■ Problem to solve ■
Use the forum thread about a randomly freezing system to answer these:
(a) What does the system still respond to when it is frozen?
(b) Which kernel version is listed?
(c) In what month and year did frankbell register?

■ Extract provided ■
- - -

LinuxQuestions.org
Latest LQ Deal: Latest LQ Deals
Home Forums Tutorials Articles Register
Go Back   LinuxQuestions.org > Forums > Linux Forums > Linux - Distributions > Fedora
User Name
Password
Fedora This forum is for the discussion of the Fedora Project.

Notices


Reply
  Search this Thread
Old 11-14-2018, 01:04 PM   #1
perlhackr
LQ Newbie
 
Registered: Jul 2006
Posts: 3

Rep: Reputation: 0
Looking for help with system freezing randomly (intel, skylake/kabylake)


Hello all,

I'm currently running into issues where my system is freezing randomly; The freeze can occur anywhere between a few hours of usage to all day. The freeze always occurs when playing back videos through a chromium browser window using the video tag to play the video back. When the system is frozen it still responds to pings although I can no longer log in through ssh. Unfortunately, I have absolutely no logs that could point me in the right direction to explain what is occurring because when this occurs nothing gets logged.

The devices are running their latest microcode; Thinking frequency scaling might be the issue I've tried a few of the cstate options that are out there to keep frequency scaling from occurring (intel_idle.max_cstate=0, processor.max_cstate=1). As of yet I haven't been able to find the root cause of the issue (successfully recreate the issue).

There is also the intel hardware watchdog running on the device that doesn't seem to be responding to this state because it's dog watcher process seems to be still running at regular intervals to kick the dog.

hardware:
M710q/M910q lenovo devices
the devices use intel kabylake chipsets paired with a skylake processor

processors:
Intel(R) Core(TM) i5-6500T CPU @ 2.50GHz (910q)
Intel(R) Pentium(R) CPU G4400T @ 2.90GHz (710q)
chipset:
Q270 Kaby Lake chipsets

kernel: 4.17.14-100
ram: 4G
 
Old 11-15-2018, 10:12 PM   #2
frankbell
LQ Guru
 
Registered: Jan 2006
Location: Virginia, USA
Distribution: Slackware, Ubuntu MATE, Mageia, and whatever VMs I happen to be playing with
Posts: 19,323
Blog Entries: 28

Rep: Reputation: 6141Reputation: 6141Reputation: 6141Reputation: 6141Reputation: 6141Reputation: 6141Reputation: 6141Reputation: 6141Reputation: 6141Reputation: 6141Reputation: 6141
Does the freeze happen when you are using another browser?

- - -

■ Supplied information ■
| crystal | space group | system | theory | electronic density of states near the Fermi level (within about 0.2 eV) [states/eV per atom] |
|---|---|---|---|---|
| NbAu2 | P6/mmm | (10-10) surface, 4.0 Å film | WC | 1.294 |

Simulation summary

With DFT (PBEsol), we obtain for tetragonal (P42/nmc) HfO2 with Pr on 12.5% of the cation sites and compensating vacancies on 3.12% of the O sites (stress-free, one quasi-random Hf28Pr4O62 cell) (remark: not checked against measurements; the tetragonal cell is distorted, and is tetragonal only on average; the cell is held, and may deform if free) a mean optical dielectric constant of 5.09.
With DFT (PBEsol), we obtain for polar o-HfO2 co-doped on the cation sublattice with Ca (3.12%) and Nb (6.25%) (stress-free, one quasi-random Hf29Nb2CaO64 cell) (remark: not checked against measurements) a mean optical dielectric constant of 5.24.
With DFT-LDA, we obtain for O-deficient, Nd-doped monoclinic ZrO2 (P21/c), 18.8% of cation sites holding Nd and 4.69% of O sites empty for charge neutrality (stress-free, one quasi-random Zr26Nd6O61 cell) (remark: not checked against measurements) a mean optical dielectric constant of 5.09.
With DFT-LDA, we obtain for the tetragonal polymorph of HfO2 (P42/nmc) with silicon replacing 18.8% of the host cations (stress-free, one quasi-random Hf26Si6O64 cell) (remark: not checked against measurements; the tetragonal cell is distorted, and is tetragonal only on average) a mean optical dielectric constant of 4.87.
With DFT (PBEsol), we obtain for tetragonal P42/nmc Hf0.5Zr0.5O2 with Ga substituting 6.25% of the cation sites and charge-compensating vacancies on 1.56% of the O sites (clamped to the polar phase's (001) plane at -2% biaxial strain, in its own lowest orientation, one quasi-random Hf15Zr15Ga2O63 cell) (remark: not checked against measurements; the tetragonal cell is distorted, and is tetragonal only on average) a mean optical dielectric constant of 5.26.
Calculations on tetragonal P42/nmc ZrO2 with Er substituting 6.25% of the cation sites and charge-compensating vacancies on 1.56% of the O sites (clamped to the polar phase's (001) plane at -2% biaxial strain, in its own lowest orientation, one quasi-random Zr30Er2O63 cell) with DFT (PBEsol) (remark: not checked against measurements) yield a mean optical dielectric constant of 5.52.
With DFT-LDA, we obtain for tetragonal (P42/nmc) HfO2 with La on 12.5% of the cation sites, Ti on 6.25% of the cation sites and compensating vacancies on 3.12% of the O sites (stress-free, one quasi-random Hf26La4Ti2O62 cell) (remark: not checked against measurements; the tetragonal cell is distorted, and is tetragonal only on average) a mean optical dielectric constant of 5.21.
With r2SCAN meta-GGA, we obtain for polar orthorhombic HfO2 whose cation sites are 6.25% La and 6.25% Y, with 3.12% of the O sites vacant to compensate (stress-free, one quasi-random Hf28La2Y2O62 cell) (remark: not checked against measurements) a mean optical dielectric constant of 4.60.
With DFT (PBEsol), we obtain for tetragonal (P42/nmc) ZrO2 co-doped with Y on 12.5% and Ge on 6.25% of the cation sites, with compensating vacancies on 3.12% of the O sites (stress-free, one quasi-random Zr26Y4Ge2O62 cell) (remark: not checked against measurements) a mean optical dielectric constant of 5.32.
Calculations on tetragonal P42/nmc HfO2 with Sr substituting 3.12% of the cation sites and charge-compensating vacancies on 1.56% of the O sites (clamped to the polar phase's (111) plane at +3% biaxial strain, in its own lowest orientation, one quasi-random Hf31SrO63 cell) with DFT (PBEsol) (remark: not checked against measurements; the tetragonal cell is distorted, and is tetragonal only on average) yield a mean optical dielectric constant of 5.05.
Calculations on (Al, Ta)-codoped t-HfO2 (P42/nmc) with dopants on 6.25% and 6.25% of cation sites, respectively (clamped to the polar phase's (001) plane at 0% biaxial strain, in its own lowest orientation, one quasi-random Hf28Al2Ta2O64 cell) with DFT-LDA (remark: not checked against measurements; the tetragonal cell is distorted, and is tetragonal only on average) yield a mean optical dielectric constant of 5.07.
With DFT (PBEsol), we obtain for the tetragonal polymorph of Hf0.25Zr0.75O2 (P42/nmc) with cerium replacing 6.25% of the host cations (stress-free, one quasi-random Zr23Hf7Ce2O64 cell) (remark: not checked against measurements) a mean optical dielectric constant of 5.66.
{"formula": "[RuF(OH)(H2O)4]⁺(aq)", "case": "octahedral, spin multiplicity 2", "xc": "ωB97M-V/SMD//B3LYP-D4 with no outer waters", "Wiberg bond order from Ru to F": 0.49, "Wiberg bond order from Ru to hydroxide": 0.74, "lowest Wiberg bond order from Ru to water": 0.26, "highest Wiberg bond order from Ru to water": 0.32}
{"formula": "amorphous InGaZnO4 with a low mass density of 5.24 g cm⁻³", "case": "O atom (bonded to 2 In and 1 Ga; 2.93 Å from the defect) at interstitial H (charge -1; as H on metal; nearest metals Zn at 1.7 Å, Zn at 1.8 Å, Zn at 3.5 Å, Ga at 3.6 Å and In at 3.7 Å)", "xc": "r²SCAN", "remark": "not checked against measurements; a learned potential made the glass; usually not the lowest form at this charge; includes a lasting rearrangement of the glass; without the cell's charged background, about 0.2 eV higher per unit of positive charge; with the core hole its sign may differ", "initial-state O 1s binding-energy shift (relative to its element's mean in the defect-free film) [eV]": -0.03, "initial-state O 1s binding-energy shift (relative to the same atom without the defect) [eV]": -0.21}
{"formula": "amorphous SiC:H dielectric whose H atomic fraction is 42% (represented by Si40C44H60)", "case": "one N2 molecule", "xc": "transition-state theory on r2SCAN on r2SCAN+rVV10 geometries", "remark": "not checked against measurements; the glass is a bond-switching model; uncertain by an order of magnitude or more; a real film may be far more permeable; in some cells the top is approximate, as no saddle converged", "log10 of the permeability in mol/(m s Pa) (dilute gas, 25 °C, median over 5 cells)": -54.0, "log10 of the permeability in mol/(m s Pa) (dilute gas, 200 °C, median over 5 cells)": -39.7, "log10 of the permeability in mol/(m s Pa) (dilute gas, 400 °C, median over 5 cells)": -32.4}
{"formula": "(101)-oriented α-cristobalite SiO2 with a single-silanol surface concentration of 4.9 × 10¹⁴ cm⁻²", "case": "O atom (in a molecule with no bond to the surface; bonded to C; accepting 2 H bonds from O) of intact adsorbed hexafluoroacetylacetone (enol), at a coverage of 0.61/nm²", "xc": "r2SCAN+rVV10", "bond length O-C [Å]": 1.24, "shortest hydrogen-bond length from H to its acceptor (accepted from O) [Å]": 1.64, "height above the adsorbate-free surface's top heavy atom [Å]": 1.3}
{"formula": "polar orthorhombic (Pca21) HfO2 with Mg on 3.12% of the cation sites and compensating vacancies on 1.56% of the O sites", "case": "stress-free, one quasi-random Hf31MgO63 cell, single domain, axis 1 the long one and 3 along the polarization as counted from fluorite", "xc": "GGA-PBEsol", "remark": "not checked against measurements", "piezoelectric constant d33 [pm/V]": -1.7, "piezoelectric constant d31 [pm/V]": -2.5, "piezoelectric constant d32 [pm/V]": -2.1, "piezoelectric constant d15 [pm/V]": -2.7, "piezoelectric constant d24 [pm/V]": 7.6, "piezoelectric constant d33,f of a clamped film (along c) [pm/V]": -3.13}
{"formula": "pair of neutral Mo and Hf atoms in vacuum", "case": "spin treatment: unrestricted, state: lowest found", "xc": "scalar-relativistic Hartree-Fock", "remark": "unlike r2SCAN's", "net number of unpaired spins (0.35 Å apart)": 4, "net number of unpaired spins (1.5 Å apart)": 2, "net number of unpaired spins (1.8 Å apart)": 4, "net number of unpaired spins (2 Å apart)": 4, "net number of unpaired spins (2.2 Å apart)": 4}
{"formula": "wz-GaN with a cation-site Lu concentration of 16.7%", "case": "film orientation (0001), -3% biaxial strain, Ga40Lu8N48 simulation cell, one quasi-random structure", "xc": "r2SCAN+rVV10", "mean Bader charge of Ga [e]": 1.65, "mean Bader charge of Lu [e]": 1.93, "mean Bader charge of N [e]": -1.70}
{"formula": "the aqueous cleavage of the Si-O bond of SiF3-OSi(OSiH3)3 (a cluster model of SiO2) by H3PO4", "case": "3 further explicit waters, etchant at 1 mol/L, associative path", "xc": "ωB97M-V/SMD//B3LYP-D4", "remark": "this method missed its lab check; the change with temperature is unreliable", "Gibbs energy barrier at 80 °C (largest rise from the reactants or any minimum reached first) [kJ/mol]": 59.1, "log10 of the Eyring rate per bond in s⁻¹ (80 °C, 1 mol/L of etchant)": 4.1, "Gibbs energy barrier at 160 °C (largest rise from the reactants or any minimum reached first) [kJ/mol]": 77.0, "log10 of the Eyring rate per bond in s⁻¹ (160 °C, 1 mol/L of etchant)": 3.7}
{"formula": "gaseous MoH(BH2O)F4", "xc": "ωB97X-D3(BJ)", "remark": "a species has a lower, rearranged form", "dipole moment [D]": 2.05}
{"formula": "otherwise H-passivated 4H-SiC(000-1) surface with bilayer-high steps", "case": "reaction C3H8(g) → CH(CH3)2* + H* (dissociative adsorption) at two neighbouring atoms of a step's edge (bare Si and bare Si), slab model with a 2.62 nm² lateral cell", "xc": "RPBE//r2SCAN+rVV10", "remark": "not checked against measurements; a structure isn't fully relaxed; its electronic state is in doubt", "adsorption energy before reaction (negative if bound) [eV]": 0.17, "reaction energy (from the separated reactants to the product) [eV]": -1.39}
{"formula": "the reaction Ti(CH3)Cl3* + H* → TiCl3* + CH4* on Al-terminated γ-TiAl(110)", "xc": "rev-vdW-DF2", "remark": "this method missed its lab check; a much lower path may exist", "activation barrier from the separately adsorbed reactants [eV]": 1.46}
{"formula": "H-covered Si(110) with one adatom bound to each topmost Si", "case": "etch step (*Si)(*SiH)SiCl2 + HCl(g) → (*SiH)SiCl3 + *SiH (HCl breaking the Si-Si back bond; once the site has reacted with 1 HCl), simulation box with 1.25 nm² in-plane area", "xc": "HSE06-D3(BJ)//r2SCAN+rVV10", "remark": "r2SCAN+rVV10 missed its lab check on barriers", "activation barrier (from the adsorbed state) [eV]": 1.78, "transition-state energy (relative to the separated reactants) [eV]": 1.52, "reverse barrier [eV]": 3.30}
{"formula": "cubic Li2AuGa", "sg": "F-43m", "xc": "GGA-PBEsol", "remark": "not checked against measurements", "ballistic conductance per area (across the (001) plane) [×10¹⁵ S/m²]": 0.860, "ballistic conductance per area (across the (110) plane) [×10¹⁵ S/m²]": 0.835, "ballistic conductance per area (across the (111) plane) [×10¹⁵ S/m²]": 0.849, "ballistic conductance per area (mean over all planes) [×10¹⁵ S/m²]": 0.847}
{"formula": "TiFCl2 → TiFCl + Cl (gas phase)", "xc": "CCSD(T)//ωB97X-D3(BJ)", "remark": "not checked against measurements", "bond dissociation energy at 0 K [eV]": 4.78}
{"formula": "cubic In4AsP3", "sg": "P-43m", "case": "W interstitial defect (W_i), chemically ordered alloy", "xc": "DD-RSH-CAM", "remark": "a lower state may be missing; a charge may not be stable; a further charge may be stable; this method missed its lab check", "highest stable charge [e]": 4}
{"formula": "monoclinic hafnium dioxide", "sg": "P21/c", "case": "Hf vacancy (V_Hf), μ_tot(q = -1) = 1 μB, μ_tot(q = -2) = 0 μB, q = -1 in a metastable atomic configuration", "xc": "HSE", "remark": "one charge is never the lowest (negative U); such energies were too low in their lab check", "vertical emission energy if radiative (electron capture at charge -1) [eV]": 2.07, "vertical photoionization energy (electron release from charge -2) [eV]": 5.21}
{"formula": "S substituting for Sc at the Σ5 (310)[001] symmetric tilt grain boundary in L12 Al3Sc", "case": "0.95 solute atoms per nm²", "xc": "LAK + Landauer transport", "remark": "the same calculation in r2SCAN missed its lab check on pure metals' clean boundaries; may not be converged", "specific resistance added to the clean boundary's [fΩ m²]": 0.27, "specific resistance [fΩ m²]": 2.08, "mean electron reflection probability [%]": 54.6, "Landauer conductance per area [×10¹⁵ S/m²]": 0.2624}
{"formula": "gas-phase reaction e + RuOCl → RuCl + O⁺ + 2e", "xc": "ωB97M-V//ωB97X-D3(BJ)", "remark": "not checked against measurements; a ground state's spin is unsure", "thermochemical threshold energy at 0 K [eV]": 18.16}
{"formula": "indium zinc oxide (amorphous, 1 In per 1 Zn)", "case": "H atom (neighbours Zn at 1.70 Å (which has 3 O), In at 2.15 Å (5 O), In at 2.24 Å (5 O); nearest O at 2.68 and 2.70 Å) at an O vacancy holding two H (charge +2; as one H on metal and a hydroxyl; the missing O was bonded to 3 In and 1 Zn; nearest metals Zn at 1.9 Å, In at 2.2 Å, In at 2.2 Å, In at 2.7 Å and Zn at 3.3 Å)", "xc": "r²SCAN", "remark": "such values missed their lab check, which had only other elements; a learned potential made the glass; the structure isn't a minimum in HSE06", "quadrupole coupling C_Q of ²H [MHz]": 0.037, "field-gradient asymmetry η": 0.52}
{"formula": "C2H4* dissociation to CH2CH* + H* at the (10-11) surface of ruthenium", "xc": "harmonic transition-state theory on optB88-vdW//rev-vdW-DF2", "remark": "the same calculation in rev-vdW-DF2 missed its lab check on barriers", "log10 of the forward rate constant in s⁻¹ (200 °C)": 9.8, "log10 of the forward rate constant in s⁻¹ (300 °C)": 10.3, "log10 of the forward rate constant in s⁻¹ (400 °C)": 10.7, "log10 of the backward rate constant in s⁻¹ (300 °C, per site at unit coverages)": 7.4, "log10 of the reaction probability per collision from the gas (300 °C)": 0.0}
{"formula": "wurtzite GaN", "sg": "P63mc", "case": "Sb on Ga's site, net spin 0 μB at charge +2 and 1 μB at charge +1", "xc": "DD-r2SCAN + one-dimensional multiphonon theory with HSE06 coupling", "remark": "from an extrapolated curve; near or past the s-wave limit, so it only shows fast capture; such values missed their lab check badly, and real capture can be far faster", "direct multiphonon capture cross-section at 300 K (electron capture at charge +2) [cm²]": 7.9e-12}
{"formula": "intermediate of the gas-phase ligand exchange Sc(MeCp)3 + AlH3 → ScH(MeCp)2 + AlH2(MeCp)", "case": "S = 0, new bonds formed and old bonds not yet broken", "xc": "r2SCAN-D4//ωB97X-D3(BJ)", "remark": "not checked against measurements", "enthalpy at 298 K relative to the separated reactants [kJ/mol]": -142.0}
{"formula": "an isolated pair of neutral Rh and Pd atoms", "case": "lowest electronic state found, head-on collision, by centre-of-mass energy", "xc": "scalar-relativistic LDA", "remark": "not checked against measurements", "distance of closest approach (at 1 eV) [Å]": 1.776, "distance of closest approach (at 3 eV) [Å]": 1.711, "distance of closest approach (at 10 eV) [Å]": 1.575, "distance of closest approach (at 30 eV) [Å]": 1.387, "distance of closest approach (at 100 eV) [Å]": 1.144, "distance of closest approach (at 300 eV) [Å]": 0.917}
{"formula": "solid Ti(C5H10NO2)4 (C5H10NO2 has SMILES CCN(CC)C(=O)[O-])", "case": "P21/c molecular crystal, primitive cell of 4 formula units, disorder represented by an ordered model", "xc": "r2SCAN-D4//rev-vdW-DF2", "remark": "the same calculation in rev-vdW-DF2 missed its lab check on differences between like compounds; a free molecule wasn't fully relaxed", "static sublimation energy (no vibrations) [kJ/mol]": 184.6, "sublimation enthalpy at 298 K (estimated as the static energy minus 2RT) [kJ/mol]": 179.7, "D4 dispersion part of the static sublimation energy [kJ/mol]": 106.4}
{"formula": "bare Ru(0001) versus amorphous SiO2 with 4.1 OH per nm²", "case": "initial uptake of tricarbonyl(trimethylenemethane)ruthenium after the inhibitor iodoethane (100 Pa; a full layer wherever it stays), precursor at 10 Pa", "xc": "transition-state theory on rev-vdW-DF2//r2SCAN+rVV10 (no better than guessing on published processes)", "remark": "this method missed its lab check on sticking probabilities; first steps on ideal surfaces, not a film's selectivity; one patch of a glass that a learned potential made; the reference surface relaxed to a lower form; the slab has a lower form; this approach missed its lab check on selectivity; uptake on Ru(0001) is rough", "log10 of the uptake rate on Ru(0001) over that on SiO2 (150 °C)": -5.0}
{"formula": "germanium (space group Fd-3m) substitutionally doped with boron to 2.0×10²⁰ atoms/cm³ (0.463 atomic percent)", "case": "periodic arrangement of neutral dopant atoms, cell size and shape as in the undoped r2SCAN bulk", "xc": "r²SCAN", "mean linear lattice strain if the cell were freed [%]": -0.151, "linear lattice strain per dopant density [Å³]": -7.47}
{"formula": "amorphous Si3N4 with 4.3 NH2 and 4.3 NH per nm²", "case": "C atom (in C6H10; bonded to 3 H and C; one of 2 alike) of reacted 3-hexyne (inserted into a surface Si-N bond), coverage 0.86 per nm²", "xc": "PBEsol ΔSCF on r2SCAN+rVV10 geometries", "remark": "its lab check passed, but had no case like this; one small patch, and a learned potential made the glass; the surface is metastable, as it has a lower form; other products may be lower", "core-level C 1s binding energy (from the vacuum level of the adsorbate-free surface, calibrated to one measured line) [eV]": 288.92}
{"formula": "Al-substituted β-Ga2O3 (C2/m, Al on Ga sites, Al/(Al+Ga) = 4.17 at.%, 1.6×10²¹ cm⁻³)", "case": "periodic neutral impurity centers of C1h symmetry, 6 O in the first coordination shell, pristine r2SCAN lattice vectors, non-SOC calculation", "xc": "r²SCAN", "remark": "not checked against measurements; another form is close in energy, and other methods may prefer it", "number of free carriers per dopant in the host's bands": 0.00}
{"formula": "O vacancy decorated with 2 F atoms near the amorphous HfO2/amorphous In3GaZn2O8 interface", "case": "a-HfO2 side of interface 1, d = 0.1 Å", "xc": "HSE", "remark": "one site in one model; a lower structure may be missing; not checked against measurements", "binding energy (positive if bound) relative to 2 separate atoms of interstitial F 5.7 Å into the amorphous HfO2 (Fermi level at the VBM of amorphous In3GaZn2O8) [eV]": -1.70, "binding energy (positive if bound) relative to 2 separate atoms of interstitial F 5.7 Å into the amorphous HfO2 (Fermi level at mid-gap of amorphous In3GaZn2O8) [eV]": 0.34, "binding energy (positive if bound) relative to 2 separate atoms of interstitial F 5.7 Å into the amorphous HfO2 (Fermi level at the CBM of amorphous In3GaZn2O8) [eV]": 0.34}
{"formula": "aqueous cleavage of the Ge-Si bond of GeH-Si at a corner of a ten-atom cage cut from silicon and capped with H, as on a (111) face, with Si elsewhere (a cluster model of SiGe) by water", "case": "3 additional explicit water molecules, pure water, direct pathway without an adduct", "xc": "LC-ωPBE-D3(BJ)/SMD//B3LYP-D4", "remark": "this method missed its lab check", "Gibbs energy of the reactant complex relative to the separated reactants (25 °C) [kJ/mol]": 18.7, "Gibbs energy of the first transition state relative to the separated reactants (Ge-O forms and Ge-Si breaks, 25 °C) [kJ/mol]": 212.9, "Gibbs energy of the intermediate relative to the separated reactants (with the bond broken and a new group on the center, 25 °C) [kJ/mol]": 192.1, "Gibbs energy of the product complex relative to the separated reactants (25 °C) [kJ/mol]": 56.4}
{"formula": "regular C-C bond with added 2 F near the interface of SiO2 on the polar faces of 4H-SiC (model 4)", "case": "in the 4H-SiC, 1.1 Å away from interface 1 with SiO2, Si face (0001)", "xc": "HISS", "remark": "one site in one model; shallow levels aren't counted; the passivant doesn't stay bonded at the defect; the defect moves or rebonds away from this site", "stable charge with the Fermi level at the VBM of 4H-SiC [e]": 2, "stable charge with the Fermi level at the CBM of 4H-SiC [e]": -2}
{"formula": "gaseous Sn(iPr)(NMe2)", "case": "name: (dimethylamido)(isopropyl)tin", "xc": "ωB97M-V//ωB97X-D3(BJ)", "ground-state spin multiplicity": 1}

- - -

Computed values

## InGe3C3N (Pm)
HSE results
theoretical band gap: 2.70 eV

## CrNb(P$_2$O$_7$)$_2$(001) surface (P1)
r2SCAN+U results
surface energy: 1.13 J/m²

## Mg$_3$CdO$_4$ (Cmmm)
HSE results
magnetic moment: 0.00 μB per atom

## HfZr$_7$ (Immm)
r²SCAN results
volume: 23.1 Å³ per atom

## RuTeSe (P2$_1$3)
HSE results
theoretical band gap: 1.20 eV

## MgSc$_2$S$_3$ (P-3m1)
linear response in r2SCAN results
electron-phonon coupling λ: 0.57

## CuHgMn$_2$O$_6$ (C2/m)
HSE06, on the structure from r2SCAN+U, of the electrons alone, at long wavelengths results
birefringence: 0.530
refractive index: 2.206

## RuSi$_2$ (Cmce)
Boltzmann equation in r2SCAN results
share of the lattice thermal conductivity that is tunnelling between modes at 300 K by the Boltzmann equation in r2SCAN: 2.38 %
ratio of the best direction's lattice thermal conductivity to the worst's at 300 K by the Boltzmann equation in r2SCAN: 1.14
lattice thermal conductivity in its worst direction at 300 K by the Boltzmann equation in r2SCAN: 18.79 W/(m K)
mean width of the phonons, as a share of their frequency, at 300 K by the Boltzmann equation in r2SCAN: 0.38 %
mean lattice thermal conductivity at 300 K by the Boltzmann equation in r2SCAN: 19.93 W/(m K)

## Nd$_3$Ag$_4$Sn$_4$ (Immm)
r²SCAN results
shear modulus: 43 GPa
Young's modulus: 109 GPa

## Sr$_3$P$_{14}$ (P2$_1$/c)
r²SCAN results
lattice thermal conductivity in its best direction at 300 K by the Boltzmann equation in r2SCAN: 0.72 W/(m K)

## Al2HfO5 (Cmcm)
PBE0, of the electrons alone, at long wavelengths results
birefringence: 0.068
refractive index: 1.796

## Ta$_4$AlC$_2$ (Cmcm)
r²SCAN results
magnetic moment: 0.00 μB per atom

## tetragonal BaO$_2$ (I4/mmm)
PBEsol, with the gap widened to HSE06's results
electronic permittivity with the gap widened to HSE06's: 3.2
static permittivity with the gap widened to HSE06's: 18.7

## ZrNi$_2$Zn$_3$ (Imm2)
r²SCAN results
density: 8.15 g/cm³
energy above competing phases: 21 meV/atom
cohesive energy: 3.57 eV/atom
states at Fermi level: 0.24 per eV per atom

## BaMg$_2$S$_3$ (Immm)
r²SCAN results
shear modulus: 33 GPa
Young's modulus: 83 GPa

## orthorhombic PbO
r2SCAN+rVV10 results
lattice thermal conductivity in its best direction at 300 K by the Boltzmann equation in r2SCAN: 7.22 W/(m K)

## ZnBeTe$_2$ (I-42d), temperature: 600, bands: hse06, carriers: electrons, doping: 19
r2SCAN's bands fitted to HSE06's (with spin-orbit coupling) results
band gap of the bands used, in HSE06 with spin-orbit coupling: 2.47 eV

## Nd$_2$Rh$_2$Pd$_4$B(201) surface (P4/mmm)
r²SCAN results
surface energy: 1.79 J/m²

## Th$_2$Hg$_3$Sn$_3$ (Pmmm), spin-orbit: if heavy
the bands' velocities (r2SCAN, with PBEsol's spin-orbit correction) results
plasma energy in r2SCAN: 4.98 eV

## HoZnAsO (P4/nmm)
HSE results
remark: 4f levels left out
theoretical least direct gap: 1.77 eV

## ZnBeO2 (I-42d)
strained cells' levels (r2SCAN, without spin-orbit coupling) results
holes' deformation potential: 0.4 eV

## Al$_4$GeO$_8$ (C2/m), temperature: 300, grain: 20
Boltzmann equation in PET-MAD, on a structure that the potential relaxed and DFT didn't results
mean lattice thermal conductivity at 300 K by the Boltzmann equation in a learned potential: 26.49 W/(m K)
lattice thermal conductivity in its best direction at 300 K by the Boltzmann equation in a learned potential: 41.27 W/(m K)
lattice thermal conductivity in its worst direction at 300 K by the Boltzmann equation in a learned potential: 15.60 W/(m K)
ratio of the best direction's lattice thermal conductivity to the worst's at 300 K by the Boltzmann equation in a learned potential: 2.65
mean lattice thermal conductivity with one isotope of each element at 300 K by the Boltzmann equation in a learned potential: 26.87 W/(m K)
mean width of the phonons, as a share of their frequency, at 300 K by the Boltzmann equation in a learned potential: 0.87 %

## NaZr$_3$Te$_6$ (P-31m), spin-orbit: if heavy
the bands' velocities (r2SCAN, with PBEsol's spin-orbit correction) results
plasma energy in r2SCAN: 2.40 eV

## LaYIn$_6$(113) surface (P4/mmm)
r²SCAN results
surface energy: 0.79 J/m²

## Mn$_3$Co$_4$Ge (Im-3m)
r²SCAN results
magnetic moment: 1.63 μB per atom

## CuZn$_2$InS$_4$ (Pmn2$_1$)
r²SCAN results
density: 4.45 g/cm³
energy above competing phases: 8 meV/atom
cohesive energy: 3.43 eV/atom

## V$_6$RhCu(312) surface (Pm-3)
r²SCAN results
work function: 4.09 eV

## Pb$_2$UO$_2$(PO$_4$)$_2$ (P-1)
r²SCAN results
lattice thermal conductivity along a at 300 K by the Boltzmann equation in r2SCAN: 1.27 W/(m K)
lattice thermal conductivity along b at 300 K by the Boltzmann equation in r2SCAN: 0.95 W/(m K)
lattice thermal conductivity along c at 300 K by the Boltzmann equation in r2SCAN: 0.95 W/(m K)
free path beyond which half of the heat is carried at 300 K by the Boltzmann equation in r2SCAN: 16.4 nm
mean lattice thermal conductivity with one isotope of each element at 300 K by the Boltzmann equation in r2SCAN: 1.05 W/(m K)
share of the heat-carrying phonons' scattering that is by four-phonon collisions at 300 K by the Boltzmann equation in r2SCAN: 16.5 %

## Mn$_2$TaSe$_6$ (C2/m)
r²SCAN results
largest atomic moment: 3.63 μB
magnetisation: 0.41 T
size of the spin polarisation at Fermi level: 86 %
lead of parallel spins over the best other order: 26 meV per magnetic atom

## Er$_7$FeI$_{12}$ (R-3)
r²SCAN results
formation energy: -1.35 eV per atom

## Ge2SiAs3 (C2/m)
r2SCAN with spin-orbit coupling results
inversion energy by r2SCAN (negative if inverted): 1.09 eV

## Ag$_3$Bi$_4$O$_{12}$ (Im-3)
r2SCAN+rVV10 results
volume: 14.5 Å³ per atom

- - -

■ Solution for this problem ■
(a) Pings
(b) 4.17.14-100
(c) January 2006